**YOUR TASKS:**
1 - According to the book review, in which city was the October 2009 workshop held?
2 - Decide whether each of these statements agrees with the book review, answering yes or no and quoting the deciding words exactly: (a) Most studies of Indonesia dealing with the 1950s and 1960s focus primarily on economic growth. (b) Jennifer Lindsay is one of the editors of the book. (c) A grant through the Australia-Netherlands Research Collaboration financed most of the research project.

**STUDY TEXT:**
____________
In the course of Indonesian history, the years of the 1950s and 1960s have attracted the widest scholarly attention. However, most studies of the country dealing with this period focus primarily on political turmoil, particularly that relating to the September 30, 1965, coup d'e!tat,1 which leaves other areas of study largely unexplored. Although the essays in Heirs to World Culture: Being Indonesian 1950-1965, under review here, also deal with politics, the ambition of the editors extends beyond politics to explore the cultural life of the young nation during this period.

The book consists of essays developed from two workshops, one held in Leiden (April 2009, "Indonesia's Cultural Traffic Abroad, 1950-1965") and the other in Jakarta (October 2009, "Culture and Nation: Arts in Indonesia, 1950-1965"). The workshops were organized under the auspices of the collaborative research project called "Indonesia Cultural History, 1950-1965: In Search of a Lost Legacy," the bulk of which was financed by a grant through the Australia-Netherlands Research Collaboration (ANRC).

As Jennifer Lindsay, the project's principal grant applicant and one of the book's editors, states in her introductory essay, the aim of the project, which to some extent has been successfully realized in this book, is really quite ambitious: to understand how Indonesian national culture, in its infancy at the time, was translated across the country and how it was articulated and developed in daily life during the most difficult period of the revolution (1950-65). During this period, the country can be said to have been squashed by the conflicts and rivalries between the world's two largest ideological blocks, capitalism and communism, that shared a common imperial instinct. To comprehend the cultural life of the newborn nation-state during this period, the project asks some key questions (pp. 5-6), such as: How did Indonesian artists and intellectuals interrelate? How did their ideas and activities stimulate one another? How did they relate to the world outside? What was the interaction between exposure to the world and cultural developments back home? What was daily cultural life like? How did areas outside of Java or Jakarta relate to the cultural debates and divisions occuring there? What did "national culture" mean locally throughout Indonesia over this period? and How were commitments to it influenced by local events?
____________
**DATA SECTION:**

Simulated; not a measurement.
{"formula": "NaPaGeO5", "space_group": "C2/c", "property": "refractive index and optical absorption", "method": {"name": "r²SCAN by independent particles, moved to HSE06's gap, without excitons, local fields, phonons or spin–orbit coupling", "program": "dft", "known_error": "In our tests on 54 crystals with direct gaps over 1.2 eV, it missed the refractive index measured below the gap by 3% on average, while Abbe numbers were about a quarter too high, and absorption near the edge was often only half the measured."}, "notes": ["If p, d or f levels of Pa form a band edge, spin–orbit coupling mixes them, which can brighten a weak or forbidden transition, though not one that parity forbids, and can shrink the spread between polarisations. r²SCAN misplaces the f levels of Pa, so the transitions from or to them are unreliable.", "The onsets share the error of HSE06's gap. In our three tests on gaps that end in an empty f level, HSE06 without spin–orbit coupling lay 0 to 1.1 eV above the measured optical gap.", "The remaining notes are on the crystal's structure and ground state.", "Few compounds of Pa have been made, so a missing competing phase is likelier than usual.", "Where empty 5f levels set the gap, that in r²SCAN can be far narrower than a hybrid functional's, and we haven't tested it against measurement.", "With spin–orbit coupling a gap in r²SCAN is usually too narrow, so it needn't be nearer the real one than the gap without."], "caution": "Some of these results are doubtful; see the notes after them.", "structure": {"cell": {"a": 7.179, "b": 9.323, "c": 7.928, "beta": 114.03}, "sites": [["Na", "4e", 0, 0.3342, 0.25], ["Pa", "4a", 0, 0, 0], ["Ge", "4e", 0, 0.6778, 0.25], ["O", "4e", 0, 0.0832, 0.25], ["O", "8f", 0.1041, 0.2115, 0.631], ["O", "8f", 0.1806, 0.4382, 0.9057]], "relaxed_in": "r²SCAN", "starting_structure": "a calculated one from the Alexandria database"}, "values": {"refractive_index_at_long_wavelengths": 1.78, "electronic_permittivity": 3.17, "refractive_index_at_589_nm": 1.81, "refractive_index_at_589_nm_by_polarisation": {"at 12° from a": 1.78, "along b": 1.79, "at 12° from c": 1.84}, "birefringence_at_long_wavelengths": 0.056, "birefringence_at_589_nm": 0.061, "abbe_number": 43, "onset_of_direct_absorption_at_1_per_μm_eV": 5.77, "onset_above_band_gap_eV": 0.43, "onset_of_direct_absorption_at_10_per_μm_eV": 6.03, "direct_absorption_at_589_nm_per_μm": 0, "efficiency_of_an_ideal_solar_cell_0.5_μm_thick_by_direct_absorption_percent": 0.0}, "ground_state": {"method": "r²SCAN", "program": "dft", "energy_above_hull_meV_per_atom": 39, "magnetic_order": "none"}, "notes_on_the_results": {"notes": ["Every transition is moved up by 1.64 eV, which makes the least direct gap 5.34 eV, as in HSE06. That is also its band gap.", "The transition across r²SCAN's least direct gap, at Γ, is forbidden or nearly so: its Kane energy 2|p|²/m is under 0.01 eV. The first transition at that point whose mean Kane energy is 1 eV or more lies 1.75 eV higher.", "Direct absorption that is under 1 per μm, but can still matter in a thick piece, begins at the least direct gap of 5.34 eV.", "Some polarisation reaches 1 per μm at 5.69 eV, and at 5.86 eV all of them do, a spread of 0.17 eV. The first polarisation lies along b and the last along b, 0° apart.", "Up to 12 eV, the mean ε₂, smoothed by 0.1 eV, has peaks of 3.7 at 9.0 eV and 3.8 at 10.8 eV.", "Spin–orbit coupling, which is left out, narrows the least direct gap by 0.30 eV, and may move the onsets by as much."]}, "run_times": {"this_property": ["HSE06 single point with band energies (16 atoms, 24 k-points, bands at 2 k-points): 44 s on 16 vCPUs (AMD EPYC).", "r²SCAN single point with independent-particle optics (16 atoms, 84 k-points, 141 bands, k·p interpolation between the k-points): 2.3 min on 4 vCPUs (Intel Xeon).", "r²SCAN single point with independent-particle optics (16 atoms, 84 k-points, 1 k-point for the optics, 53 empty bands): 45 s on 4 vCPUs (Intel Xeon).", "Together these used 24 vCPU-minutes."]}}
____________
**YOUR WRITTEN ANSWERS:**
1 - Jakarta.

2 - (a) No: "focus primarily on political turmoil". (b) Yes: "Jennifer Lindsay, the project's principal grant applicant and one of the book's editors". (c) Yes: "the bulk of which was financed by a grant through the Australia-Netherlands Research Collaboration (ANRC)".